YOUR ASSIGNMENT
Show each line in the listing below that contains the word "modulus".
--- RECORDS FOR PROCESSING Enclosed Below ---
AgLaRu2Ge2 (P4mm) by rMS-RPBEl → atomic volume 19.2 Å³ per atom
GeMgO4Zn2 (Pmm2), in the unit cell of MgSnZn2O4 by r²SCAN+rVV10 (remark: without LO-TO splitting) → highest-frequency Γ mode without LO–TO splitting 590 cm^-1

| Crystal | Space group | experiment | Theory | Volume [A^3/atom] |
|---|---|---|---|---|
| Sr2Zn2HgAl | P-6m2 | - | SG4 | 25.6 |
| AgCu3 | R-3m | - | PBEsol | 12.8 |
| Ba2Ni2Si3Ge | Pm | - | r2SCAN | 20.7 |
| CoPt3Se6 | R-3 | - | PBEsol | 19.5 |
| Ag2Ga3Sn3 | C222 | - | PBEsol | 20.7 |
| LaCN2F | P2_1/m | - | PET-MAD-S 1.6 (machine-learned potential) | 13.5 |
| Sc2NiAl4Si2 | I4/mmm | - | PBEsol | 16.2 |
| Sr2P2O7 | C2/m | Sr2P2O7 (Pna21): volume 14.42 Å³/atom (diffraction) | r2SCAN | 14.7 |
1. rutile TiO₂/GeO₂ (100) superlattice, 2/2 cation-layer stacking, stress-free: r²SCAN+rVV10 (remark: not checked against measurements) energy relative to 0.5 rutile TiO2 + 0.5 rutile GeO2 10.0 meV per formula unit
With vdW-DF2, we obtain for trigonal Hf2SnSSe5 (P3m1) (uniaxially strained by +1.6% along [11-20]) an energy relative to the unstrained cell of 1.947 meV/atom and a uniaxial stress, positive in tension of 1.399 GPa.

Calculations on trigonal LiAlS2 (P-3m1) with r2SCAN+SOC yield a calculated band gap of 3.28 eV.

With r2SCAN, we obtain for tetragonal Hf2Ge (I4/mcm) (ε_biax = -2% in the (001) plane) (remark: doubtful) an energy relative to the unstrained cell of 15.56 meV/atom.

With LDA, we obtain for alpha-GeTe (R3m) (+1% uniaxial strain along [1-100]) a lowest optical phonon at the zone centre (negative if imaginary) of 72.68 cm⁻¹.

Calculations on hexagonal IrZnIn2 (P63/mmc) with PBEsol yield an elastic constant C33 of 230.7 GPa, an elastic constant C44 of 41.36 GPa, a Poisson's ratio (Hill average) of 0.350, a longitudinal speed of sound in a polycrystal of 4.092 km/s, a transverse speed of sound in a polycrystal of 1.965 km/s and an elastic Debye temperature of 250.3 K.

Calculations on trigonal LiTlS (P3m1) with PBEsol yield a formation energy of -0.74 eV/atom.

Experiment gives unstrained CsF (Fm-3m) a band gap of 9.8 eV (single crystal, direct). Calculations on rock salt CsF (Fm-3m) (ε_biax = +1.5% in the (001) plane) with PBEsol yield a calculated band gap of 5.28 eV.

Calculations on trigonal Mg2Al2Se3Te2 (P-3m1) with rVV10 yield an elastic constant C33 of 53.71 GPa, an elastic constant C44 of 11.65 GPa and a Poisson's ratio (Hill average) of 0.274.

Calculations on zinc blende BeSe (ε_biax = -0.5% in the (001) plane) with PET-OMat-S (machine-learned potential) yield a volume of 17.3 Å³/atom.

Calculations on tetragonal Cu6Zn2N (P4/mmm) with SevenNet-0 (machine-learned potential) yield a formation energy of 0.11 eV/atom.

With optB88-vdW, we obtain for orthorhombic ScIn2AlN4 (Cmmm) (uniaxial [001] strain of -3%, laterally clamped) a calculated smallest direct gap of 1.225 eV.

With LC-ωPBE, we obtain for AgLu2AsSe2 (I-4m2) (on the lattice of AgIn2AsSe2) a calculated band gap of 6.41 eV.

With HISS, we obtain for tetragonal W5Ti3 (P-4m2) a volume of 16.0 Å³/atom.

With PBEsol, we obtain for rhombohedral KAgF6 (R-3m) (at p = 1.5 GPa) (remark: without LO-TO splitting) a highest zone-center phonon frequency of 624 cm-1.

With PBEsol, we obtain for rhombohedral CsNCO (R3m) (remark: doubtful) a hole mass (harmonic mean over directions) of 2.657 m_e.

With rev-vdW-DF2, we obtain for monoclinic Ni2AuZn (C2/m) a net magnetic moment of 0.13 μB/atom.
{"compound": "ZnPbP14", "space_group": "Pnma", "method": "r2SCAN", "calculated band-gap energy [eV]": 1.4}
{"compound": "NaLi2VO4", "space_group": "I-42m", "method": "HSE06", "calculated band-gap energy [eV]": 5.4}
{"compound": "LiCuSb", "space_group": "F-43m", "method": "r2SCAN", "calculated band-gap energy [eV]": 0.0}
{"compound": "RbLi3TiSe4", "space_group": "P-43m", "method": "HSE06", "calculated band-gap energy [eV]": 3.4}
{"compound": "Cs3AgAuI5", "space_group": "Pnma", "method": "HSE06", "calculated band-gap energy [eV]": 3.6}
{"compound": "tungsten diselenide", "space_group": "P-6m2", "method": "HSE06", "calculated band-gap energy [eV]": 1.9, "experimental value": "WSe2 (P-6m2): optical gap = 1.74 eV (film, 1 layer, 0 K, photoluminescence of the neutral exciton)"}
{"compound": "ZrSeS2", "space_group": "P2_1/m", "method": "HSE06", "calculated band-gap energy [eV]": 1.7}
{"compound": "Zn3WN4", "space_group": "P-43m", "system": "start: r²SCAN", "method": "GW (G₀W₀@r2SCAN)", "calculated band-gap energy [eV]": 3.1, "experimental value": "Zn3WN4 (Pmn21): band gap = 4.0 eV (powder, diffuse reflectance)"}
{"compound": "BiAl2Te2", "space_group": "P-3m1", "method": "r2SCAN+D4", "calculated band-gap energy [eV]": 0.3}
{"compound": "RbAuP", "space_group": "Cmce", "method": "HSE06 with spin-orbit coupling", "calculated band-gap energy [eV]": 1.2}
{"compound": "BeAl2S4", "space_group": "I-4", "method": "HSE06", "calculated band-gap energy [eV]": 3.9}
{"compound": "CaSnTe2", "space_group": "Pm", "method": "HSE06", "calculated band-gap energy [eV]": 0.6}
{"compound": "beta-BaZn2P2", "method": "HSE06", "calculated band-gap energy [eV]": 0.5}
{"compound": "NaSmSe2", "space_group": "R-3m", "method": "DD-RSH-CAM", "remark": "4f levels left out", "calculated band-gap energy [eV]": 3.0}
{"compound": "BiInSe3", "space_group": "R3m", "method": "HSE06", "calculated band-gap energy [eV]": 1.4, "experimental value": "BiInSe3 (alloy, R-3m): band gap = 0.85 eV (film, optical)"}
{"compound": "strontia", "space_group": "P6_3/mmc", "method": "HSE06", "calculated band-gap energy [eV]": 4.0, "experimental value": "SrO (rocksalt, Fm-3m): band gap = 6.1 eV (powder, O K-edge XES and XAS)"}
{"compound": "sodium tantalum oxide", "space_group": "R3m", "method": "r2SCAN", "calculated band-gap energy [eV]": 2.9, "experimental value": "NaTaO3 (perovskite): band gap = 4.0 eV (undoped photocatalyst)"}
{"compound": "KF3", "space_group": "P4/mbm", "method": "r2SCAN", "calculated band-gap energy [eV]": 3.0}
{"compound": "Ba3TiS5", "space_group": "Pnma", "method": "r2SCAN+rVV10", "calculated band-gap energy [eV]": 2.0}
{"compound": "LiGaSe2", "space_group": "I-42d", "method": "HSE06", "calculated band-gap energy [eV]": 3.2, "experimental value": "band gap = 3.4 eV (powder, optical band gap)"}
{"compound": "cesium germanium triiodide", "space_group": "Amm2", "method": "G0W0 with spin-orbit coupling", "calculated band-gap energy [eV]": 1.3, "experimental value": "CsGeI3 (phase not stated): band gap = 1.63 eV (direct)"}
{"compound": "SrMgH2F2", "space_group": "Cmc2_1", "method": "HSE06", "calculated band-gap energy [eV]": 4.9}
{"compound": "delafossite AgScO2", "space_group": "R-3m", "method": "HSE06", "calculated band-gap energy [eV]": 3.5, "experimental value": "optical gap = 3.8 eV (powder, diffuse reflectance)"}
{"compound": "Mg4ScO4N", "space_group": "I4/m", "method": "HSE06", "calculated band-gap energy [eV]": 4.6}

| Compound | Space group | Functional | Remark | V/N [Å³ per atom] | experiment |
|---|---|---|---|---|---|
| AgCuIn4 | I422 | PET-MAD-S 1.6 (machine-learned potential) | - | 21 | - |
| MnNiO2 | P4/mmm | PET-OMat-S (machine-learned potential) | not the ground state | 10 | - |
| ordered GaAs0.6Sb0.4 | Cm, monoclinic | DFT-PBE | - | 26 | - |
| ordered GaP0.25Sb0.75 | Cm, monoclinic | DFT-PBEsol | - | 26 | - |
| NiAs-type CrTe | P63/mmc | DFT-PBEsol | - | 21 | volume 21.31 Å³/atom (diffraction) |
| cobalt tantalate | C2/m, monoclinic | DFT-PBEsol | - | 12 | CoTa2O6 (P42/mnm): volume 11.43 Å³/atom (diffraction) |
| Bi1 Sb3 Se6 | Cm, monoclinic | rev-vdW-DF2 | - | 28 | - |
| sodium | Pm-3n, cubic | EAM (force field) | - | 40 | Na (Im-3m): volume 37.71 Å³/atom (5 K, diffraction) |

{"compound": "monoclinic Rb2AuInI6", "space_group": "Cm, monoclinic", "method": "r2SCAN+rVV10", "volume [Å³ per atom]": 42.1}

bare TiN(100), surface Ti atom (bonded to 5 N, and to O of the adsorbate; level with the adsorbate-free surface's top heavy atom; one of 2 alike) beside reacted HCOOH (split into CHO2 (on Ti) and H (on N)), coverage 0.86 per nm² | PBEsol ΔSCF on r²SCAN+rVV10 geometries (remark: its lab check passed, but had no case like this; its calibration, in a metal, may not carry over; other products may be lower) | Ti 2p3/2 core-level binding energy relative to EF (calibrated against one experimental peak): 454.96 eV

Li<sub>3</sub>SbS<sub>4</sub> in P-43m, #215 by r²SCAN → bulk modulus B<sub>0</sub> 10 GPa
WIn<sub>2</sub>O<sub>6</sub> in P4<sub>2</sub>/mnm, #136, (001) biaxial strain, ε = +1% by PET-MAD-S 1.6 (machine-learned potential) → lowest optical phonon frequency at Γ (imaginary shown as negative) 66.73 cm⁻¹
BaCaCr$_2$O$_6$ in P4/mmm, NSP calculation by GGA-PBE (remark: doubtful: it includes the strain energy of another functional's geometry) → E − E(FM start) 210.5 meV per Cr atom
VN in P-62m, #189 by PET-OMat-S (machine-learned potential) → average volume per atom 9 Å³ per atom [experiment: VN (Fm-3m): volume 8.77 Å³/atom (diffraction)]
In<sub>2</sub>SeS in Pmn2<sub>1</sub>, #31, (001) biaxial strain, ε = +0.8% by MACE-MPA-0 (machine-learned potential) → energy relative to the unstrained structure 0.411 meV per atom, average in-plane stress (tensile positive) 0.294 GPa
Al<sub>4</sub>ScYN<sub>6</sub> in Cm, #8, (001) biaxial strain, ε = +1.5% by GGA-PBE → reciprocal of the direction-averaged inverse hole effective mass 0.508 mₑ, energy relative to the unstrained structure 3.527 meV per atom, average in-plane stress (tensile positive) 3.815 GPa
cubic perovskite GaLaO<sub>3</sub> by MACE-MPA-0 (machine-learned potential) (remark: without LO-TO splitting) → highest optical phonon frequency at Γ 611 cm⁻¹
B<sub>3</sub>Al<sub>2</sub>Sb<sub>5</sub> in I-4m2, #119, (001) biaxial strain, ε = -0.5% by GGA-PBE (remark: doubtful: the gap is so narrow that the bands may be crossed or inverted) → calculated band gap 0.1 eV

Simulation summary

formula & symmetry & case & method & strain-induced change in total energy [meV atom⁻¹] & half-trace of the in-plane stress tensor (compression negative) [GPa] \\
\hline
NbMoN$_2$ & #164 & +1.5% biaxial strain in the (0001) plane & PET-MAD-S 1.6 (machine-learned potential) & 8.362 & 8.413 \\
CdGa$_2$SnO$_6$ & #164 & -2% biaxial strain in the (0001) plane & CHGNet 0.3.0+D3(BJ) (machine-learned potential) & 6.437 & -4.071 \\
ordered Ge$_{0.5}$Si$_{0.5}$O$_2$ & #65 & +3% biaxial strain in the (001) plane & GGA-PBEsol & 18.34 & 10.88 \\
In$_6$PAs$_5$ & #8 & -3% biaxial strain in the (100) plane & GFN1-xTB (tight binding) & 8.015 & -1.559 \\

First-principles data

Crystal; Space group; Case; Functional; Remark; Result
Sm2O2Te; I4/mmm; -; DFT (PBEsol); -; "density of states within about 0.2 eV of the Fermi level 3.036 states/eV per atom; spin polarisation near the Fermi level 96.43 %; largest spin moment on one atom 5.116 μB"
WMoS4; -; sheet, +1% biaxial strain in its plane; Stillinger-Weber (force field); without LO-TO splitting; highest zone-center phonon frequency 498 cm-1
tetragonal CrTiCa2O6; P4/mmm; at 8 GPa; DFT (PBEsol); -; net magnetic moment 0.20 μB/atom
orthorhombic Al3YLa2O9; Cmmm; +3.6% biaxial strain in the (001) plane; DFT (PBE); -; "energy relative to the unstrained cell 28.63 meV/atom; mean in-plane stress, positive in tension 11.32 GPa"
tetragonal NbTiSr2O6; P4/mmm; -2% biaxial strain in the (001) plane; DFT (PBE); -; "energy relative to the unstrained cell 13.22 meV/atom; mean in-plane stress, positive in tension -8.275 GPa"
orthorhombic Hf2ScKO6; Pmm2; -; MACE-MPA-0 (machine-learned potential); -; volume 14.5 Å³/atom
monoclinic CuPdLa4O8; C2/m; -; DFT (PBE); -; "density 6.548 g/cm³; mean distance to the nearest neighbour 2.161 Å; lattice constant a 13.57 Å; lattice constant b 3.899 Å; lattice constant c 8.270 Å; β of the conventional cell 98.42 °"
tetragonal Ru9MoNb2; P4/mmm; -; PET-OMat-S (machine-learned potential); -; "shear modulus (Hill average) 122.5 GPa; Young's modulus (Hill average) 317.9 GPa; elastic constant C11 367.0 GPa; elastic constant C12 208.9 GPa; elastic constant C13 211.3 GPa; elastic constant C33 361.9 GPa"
--- End of Enclosed RECORDS FOR PROCESSING ---
RESPONSE FOR THIS EXERCISE
Li<sub>3</sub>SbS<sub>4</sub> in P-43m, #215 by r²SCAN → bulk modulus B<sub>0</sub> 10 GPa
tetragonal Ru9MoNb2; P4/mmm; -; PET-OMat-S (machine-learned potential); -; "shear modulus (Hill average) 122.5 GPa; Young's modulus (Hill average) 317.9 GPa; elastic constant C11 367.0 GPa; elastic constant C12 208.9 GPa; elastic constant C13 211.3 GPa; elastic constant C33 361.9 GPa"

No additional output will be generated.